Extract:
I’m older than a lot of people who are awake. That means I was around in the days when America still felt like America. We had a Memorial Day parade every year in grade school, and we’d walk down the suburban streets near the school waving flags and eating popsicles. We said the Pledge of Allegience everyday and we learned about the importance of Democracy throughout my years of schooling. Yeah, I was the generation that played outside until the street lights came on and cartoons only came on Saturday mornings. Nobody had much materially back then, but in hindsight, I realize we had so much more than we knew.
I see what we’ve lost already since those days, maybe with a clearer view than younger folks. I’m coming from a different point of view. I remember the America where someone came out and pumped your gas and wiped your windshield and said, “Sure is a beautiful day.” I miss the simplicity of life back then, when your father worked at the same company his whole life and your mother stayed home and made you a sandwhich when you came home from school. Oh, sure, America still had a lot to learn back then, and there were things we needed to fix, but we knew who we were as a people and we were united in our declaration that to be and live free was the most important thing in life.
Things started changing after Kennedy was killed, and the Vietnam War seemed to be a harbringer of things to come. I could palpably feel the change—as if some kind of dark cloud was gathering on the horizon. It would take me thirty more years to figure out where the dark clouds came from and who was responsible for them.

To do: According to the essay on growing up in an earlier America, on which mornings did cartoons come on?

Source material:
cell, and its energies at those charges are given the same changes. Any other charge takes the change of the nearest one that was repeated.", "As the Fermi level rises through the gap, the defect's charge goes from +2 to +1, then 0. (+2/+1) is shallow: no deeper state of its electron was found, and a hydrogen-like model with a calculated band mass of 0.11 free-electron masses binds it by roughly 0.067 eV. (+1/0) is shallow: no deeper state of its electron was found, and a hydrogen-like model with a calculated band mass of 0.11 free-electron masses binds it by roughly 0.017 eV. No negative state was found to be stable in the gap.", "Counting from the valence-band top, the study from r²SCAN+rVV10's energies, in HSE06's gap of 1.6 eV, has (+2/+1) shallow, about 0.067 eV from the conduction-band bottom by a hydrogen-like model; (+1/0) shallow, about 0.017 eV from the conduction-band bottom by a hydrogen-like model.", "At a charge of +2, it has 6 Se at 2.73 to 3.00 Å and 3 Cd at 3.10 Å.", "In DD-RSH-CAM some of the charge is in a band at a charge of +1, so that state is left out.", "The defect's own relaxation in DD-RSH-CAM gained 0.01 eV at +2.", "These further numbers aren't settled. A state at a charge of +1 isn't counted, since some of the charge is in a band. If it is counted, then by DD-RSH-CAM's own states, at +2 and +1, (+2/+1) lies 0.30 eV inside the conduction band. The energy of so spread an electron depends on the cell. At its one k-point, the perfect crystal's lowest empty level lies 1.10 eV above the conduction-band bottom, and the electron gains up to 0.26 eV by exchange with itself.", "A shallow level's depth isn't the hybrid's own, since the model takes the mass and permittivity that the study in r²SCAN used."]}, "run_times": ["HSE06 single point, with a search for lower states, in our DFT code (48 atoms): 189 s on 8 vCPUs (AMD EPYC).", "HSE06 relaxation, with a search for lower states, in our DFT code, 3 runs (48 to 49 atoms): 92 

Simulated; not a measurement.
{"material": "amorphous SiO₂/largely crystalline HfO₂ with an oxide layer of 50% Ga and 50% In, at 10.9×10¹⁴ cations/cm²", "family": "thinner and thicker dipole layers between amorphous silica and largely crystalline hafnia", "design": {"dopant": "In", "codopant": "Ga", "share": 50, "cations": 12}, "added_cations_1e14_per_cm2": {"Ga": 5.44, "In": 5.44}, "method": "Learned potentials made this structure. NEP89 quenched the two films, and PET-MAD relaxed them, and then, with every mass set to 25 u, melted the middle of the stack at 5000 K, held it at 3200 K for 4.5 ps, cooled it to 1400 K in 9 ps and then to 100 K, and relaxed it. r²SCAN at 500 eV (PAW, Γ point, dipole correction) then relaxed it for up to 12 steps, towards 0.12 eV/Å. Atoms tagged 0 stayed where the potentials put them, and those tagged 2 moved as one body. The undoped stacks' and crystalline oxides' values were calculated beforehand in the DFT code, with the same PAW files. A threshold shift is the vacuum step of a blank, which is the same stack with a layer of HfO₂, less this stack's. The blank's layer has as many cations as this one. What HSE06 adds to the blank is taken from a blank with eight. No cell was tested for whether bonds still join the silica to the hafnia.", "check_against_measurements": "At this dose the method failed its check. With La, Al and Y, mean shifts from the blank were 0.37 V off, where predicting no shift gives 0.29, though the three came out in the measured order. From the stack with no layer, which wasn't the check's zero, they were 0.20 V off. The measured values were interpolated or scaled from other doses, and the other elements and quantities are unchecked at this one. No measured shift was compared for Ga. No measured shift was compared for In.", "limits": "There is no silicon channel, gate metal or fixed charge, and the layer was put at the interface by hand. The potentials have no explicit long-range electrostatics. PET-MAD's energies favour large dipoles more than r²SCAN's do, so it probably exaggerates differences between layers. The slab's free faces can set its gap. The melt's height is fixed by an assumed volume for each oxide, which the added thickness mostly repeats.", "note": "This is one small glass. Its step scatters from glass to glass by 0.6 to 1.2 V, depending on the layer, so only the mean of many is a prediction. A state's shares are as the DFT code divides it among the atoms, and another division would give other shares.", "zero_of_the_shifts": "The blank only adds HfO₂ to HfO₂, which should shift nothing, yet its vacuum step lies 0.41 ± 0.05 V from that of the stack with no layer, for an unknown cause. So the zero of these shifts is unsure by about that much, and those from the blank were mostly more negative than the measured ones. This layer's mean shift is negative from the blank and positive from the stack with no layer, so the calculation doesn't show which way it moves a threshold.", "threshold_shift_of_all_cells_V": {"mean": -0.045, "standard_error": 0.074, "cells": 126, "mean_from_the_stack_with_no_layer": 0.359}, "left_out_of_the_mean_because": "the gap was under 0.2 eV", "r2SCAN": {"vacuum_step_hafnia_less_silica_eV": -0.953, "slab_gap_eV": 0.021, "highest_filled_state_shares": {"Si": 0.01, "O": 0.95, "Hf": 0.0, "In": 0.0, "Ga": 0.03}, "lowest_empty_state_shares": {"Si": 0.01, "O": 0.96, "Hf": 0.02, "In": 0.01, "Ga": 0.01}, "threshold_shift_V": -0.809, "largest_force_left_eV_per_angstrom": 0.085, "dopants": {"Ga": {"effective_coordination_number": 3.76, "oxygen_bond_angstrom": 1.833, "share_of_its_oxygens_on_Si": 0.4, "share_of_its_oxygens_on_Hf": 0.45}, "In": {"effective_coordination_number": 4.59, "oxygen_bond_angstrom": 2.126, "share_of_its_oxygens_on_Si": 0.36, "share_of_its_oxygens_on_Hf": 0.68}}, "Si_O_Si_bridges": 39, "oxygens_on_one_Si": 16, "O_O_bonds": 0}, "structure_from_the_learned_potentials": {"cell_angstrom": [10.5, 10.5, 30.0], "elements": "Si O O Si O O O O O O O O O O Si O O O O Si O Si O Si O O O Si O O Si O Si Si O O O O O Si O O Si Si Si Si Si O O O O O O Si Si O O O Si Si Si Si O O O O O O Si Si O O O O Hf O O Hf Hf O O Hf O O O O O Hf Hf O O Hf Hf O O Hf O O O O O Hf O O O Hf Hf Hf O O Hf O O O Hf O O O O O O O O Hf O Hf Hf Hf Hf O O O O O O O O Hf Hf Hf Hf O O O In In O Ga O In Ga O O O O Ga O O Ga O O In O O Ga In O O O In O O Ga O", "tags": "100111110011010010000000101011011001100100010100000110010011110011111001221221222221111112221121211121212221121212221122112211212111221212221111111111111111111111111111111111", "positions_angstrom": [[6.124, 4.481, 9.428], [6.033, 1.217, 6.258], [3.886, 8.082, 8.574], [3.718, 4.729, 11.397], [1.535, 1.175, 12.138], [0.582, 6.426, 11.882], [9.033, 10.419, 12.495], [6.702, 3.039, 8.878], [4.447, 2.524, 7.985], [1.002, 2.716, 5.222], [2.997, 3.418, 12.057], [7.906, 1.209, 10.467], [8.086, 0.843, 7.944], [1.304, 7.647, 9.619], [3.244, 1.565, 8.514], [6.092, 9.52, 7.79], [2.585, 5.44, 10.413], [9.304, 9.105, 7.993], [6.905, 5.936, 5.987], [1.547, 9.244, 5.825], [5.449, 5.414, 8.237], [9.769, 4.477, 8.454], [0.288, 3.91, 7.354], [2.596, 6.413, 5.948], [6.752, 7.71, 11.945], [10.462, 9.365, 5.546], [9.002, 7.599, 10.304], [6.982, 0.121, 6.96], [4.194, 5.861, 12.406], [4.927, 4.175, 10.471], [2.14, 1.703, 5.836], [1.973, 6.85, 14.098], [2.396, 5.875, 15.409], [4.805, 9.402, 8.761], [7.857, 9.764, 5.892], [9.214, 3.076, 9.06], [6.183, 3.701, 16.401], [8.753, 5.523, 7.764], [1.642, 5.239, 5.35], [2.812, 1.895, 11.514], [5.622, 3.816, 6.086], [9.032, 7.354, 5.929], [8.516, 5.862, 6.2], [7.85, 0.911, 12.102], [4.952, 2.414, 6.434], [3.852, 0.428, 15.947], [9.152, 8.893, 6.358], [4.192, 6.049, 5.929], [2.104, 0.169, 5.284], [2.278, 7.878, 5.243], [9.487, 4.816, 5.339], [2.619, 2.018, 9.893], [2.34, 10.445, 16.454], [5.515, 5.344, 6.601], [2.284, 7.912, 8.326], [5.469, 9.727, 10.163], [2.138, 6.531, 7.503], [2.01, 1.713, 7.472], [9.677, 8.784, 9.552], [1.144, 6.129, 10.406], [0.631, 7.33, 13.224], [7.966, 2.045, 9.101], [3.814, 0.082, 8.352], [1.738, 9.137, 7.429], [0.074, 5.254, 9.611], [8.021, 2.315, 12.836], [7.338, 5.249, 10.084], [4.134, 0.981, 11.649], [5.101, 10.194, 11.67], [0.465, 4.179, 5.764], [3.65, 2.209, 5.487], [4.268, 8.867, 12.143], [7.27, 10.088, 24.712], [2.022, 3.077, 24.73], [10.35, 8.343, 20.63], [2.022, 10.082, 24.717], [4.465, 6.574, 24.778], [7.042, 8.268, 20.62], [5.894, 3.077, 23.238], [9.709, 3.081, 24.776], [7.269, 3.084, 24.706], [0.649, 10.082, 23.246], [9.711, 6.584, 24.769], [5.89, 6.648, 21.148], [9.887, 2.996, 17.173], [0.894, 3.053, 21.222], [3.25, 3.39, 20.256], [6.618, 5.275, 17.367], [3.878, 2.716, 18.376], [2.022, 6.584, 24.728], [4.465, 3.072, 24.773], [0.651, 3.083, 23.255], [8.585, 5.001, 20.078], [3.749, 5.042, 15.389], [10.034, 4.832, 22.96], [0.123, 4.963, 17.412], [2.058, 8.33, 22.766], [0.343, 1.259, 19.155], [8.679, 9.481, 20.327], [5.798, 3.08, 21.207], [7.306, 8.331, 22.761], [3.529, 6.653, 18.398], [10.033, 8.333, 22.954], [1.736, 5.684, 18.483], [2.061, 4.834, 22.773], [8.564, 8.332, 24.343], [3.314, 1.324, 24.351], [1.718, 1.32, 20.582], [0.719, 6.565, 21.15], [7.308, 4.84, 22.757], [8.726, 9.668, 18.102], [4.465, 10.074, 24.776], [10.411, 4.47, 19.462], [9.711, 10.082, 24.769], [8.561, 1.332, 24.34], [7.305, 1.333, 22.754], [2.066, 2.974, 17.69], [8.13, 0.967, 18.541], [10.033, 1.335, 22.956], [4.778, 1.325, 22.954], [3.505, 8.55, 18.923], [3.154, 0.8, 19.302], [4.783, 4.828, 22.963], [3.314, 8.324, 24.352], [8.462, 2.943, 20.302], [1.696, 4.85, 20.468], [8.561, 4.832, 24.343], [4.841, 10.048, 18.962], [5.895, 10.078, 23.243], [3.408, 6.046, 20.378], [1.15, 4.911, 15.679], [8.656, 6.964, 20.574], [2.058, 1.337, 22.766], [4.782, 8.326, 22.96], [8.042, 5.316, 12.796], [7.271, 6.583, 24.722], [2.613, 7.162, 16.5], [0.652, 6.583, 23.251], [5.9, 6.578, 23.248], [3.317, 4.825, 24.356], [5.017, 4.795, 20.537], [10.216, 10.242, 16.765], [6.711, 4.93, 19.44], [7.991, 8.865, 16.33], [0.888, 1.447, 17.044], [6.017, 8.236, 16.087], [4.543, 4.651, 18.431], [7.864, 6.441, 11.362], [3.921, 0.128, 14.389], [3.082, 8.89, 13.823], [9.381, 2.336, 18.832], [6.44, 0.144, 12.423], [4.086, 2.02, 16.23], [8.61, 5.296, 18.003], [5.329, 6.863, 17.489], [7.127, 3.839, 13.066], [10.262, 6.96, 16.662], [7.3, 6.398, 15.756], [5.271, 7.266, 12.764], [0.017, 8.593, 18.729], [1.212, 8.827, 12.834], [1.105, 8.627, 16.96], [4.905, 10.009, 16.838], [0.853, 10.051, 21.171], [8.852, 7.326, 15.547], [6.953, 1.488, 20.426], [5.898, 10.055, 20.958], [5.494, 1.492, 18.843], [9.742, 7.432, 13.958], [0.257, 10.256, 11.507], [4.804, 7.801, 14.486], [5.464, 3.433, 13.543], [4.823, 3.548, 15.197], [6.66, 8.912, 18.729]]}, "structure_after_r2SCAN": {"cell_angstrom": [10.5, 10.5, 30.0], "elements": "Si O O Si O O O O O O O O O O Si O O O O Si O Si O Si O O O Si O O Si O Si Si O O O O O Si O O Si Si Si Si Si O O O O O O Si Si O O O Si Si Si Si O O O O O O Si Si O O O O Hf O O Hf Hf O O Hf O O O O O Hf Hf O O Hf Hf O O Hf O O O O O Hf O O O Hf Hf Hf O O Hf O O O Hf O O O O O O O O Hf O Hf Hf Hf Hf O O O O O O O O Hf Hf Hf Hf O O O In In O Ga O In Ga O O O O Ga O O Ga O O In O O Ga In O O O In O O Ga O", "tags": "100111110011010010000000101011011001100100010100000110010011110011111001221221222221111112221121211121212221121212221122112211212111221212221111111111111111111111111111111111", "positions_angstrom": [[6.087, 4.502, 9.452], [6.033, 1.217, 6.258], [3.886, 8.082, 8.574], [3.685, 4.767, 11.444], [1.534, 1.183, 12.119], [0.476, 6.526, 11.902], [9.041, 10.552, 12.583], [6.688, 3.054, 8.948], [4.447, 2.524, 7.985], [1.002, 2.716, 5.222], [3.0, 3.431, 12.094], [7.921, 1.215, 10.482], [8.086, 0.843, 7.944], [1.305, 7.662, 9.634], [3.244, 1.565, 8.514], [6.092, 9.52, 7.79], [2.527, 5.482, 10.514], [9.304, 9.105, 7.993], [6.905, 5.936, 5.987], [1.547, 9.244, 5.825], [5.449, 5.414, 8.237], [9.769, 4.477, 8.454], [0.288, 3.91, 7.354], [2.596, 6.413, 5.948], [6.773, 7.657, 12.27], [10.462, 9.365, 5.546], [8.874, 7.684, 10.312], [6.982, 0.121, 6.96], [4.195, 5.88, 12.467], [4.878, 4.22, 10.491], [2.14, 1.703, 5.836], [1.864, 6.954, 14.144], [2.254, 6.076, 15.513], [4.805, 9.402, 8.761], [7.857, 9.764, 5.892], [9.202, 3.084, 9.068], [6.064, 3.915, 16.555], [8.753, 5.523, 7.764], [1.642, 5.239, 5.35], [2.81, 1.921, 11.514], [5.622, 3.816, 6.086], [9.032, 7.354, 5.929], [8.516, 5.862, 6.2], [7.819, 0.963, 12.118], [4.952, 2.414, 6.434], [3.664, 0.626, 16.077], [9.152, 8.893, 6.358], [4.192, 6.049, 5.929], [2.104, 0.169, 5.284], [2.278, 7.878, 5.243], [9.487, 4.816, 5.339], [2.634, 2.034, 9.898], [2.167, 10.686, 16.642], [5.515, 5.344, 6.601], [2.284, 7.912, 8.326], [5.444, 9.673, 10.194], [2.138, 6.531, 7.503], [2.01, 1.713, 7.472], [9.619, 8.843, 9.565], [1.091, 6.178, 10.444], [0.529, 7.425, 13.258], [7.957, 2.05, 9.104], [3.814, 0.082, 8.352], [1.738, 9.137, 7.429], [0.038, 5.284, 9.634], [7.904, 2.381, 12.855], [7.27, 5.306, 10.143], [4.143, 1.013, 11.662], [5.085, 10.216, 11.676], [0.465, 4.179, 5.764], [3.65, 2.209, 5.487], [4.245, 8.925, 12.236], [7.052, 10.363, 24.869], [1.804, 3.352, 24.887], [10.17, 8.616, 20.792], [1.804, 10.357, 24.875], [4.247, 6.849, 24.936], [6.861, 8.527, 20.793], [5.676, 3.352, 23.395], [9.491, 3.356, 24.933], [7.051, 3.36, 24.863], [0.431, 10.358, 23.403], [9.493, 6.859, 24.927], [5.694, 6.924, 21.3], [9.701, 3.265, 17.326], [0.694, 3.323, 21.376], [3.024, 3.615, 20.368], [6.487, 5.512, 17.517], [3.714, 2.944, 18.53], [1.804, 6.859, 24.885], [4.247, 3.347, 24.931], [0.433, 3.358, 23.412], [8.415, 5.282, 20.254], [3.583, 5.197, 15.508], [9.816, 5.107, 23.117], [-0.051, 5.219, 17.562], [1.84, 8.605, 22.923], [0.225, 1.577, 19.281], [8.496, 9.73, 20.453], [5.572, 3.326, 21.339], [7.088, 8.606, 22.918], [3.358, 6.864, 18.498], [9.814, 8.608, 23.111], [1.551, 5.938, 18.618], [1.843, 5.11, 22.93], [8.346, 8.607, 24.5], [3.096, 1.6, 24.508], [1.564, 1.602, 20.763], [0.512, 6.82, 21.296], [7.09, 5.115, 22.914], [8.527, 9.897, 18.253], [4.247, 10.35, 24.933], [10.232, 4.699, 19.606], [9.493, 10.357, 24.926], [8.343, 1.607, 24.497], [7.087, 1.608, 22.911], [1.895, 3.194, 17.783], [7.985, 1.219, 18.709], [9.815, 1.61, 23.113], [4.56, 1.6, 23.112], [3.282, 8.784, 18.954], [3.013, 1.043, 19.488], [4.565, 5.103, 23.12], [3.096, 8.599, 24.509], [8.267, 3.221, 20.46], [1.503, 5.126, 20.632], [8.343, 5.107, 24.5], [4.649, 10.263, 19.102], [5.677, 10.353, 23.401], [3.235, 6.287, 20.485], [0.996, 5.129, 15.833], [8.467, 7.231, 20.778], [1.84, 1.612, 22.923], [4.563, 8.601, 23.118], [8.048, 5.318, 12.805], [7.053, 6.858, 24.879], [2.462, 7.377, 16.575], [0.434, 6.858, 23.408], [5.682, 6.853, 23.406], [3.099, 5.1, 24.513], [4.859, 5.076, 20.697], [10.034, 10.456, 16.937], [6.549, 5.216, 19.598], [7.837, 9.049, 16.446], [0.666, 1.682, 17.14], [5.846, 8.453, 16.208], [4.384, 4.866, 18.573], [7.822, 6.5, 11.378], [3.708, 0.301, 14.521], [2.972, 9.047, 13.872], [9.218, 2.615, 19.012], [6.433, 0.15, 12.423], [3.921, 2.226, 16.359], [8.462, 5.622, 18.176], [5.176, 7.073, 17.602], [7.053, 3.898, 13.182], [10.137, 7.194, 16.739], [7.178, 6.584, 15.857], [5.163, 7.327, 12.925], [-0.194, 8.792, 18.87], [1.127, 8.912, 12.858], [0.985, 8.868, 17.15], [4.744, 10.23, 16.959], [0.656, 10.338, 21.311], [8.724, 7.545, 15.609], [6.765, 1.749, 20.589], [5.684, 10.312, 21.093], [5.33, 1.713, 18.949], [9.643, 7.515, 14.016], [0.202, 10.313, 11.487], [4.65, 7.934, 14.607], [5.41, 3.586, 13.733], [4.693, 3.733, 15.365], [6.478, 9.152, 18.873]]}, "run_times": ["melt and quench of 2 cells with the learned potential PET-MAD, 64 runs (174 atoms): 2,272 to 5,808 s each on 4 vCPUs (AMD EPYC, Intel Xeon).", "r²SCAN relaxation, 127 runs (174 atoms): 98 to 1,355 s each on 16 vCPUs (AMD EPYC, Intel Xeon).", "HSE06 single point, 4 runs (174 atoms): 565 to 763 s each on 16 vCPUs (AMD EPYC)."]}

Expected answer: Saturday mornings.